Source text.
___
# Normalization

Normalization theory is a useful aid in the design of database. This theory is built around the concept of normal form. It is a step method to refine the database design. Finally the database becomes available in the highest normal form.

## Normal form in Normalization

A relation is said to be in a normal form if it satisfies a certain specified set of constraints. The normal forms are:

First Normal Form (1NF)

Second Normal Form (2NF)

Third Normal Form (3NF)

Boyce/Codd Normal Form (BCNF)

Fourth Normal Form (4NF)

## Non-Normal Form in Normalization

A relation is said to be in non-normal form if and only if the underlying domains do not contain atomic values.

Atomic value means of composite attribute over here. In the example, order-details attribute of the relation ORDERS contains the details about part-no and qty in single attribute. It is called non-atomic value.

**ORDERS**

order-no | order-date | order-details | |

part-no | qty | ||

1 | 10/9/2018 | p1 | 10 |

p2 | 30 | ||

2 | 2/10/2019 | p5 | 10 |

p6 | 16 | ||

p7 | 52 | ||

3 | 15-11-2019 | p6 | 52 |

p3 | 44 | ||

p8 | 49 | ||

p3 | 15 |

## All The Normal forms of Normalization

### First Normal Form (1NF)

A relation R is in first normal form (1NF) if and only if the entire underlying domain contains atomic values.

The above table can be converted into 1NF as follows:

**ORDERS**

order-no | order-date | order-details | |

part-no | qty | ||

1 | 10/9/2018 | p1 | 10 |

1 | 10/9/2018 | p2 | 30 |

2 | 2/10/2019 | p5 | 10 |

2 | 2/10/2019 | p6 | 16 |

2 | 2/10/2019 | p7 | 52 |

3 | 15/11/2019 | p6 | 52 |

3 | 15/11/2019 | p3 | 44 |

3 | 15/11/2019 | p8 | 49 |

3 | 15/11/2019 | p3 | 15 |

### Second Normal Form (2NF)
___
Task to carry out.
According to the text on normalization, what concept is normalization theory built around?
___
quartz (SiO2) (P3221), B substitutional on Si complexed with the H interstitial, charge 0, C1 symmetry, local vibrational mode: the 3rd highest of 7
functional: DFT-r2SCAN
remark: its lab check passed, but had no case like this
change in harmonic wavenumber when the defect's boron-11 atom is replaced by boron-10: 33.8 cm^-1

monoclinic ZrO2 (P21/c), C interstitial, charge +4, C1 symmetry, local vibrational mode: the 2nd highest of 4
functional: DFT-r2SCAN
remark: its lab check passed, but had no case like this; the structure may be metastable in r2SCAN
harmonic isotope shift ν(¹³C) − ν(¹²C) for substitution of the defect C atom: -39.8 cm^-1
harmonic isotopic shift on replacing ¹⁶O with ¹⁸O at a site 1.29 Å from the defect's C: -12.4 cm^-1

diamond cubic Si, substitutional Sn dopant complexed with the H interstitial, charge +1, Cs symmetry, local vibrational mode: the 2nd highest of 2, a bend or wag of H across its bonds to Si and Sn
functional: DFT-r2SCAN
remark: less sure, as it changed much in a smaller cell
change in harmonic wavenumber when one silicon-28 atom 1.52 Å from the defect's hydrogen is replaced by silicon-30: -2.5 cm^-1

sapphire (Al2O3), C substitutional on Al complexed with an O interstitial, charge +1, C1 symmetry, local vibrational mode: the 4th highest of 4
functional: DFT-r2SCAN
remark: its lab check passed, but had no case like this
harmonic isotope shift ν(¹³C) − ν(¹²C) for substitution of the defect C atom: -2.8 cm^-1
isotopic shift in harmonic frequency when the defect's ¹⁶O is replaced by ¹⁸O: -11.2 cm^-1

wurtzite GaN (P63mc), O substitutional on N complexed with the H interstitial, charge 0, Cs symmetry, local vibrational mode: the highest of 4
functional: DFT-r2SCAN
harmonic frequency shift on replacing the defect's hydrogen with deuterium: -513.4 cm^-1
harmonic isotopic frequency ratio ω_H/ωD (D substituted for the H atom of the defect): 1.399

MgO (Fm-3m), B on Mg's site next to interstitial H, charge +2, Cs symmetry, local vibrational mode: the 4th highest of 7, a bend or wag of H across its bond to O
functional: DFT-r2SCAN
change in harmonic wavenumber when the defect's boron-11 atom is replaced by boron-10: 2.5 cm^-1

β-Si3N4, C substitutional on Si, charge +1, Cs symmetry, local vibrational mode: the highest of 2, mainly a stretch of N-C
functional: DFT-r2SCAN
harmonic isotope shift ν(¹³C) − ν(¹²C) for substitution of the defect C atom: -30.1 cm^-1
ν_harm(¹⁵N) − ν_harm(¹⁴N) for substitution of one N at a distance of 1.38 Å from the defect C: -9.1 cm^-1

m-HfO2, C substitutional on O complexed with a Sr substitutional on Hf, charge -2, at a 3-fold site of O, C1 symmetry, local vibrational mode: the only one, an asymmetric Hf-C-Hf stretch
functional: DFT-r2SCAN
remark: its lab check passed, but had no case like this
harmonic isotope shift ν(¹³C) − ν(¹²C) for substitution of the defect C atom: -29.7 cm^-1

InGaZnO4 (P2/m), N substitutional on O complexed with a N substitutional on O, Ga and Zn ordered in rows, charge +3, C1 symmetry, local vibrational mode: the only one found about its light atoms, mainly a stretch of N-N
functional: DFT-r2SCAN
remark: its lab check passed, but had no case like this; further local modes may be missing
harmonic isotopic shift on replacing both ¹⁴N atoms of the defect with ¹⁵N: -63.7 cm^-1

beta-Ga2O3, Sn substitutional on Ga complexed with the H interstitial, charge 0, at a 6-fold site of Ga, Cs symmetry, local vibrational mode: the highest of 3, an asymmetric Ga-H-Ga stretch
functional: DFT-r2SCAN
harmonic frequency shift on replacing the defect's hydrogen with deuterium: -473.0 cm^-1
harmonic isotopic frequency ratio ω_H/ωD (D substituted for the H atom of the defect): 1.392

4H-SiC, C interstitial complexed with the N interstitial, 4H polytype, charge -1, C1 symmetry, local vibrational mode: the 7th highest of 7, mostly of atoms other than the defect's N and C, in a phonon gap
functional: DFT-r2SCAN
remark: its lab check passed, but had no case like this
harmonic isotope shift ν(¹³C) − ν(¹²C) for substitution of the defect C atom: -1.3 cm^-1
isotope shift of the harmonic wavenumber (¹³C in place of ¹²C at a nearby C): -13.0 cm-1

2H-WS2 (P63/mmc), C substitutional on S complexed with the H interstitial, 2H polytype, at the measured lattice, charge -1, C3v symmetry, local vibrational mode: the highest of 4, mainly a stretch of C-H
functional: DFT-r2SCAN
harmonic frequency shift on replacing the defect's hydrogen with deuterium: -818.8 cm^-1
harmonic isotopic frequency ratio ω_H/ωD (D substituted for the H atom of the defect): 1.359
harmonic isotope shift ν(¹³C) − ν(¹²C) for substitution of the defect C atom: -9.5 cm^-1

molybdenite (MoS2) (P63/mmc), H interstitial complexed with the H interstitial, 2H polytype, at the measured lattice, charge 0, Ci symmetry, local vibrational mode: the 2nd highest of 4, mainly a rattling of the whole H2 molecule
functional: DFT-r2SCAN
deuterium isotope shift of the vibrational frequency in the harmonic approximation (both defect H atoms replaced by D): -185.3 cm^-1
harmonic H/D frequency ratio with both H atoms of the defect replaced by D: 1.357

bixbyite In2O3 (Ia-3), interstitial H next to interstitial O, charge +1, C1 symmetry, local vibrational mode: the 3rd highest of 4, a bend or wag of H across its bond to O
functional: DFT-r2SCAN
harmonic frequency shift on replacing the defect's hydrogen with deuterium: -274.9 cm^-1
harmonic isotopic frequency ratio ω_H/ωD (D substituted for the H atom of the defect): 1.371

w-AlN, Sc substitutional on Al complexed with the H interstitial, charge -1, Cs symmetry, local vibrational mode: the highest of 3, mainly a stretch of Sc-H
functional: DFT-r2SCAN
harmonic frequency shift on replacing the defect's hydrogen with deuterium: -503.2 cm^-1
harmonic isotopic frequency ratio ω_H/ωD (D substituted for the H atom of the defect): 1.398

ordered Hf0.5Zr0.5O2 (Pc), H interstitial complexed with an O interstitial, polar orthorhombic phase, Hf and Zr in alternate (001) planes, charge -1, at a 3-fold site of O, C1 symmetry, local vibrational mode: the 3rd highest of 3 found about its light atoms, a bend or wag of H across its bond to O
functional: DFT-r2SCAN
remark: further local modes may be missing
isotopic shift in harmonic frequency when the defect's ¹⁶O is replaced by ¹⁸O: -1.4 cm^-1

rhombohedral LaAlO3 (R-3c), N substitutional on O complexed with a vacant La site, charge +2, C1 symmetry, local vibrational mode: the 3rd highest of 3 found about its light atoms
functional: DFT-r2SCAN
remark: its lab check passed, but had no case like this; the structure may be metastable in r2SCAN; further local modes may be missing
harmonic ¹⁴N → ¹⁵N isotope shift for the defect N atom: -3.9 cm^-1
___
Response to the exercise.
The concept of normal form.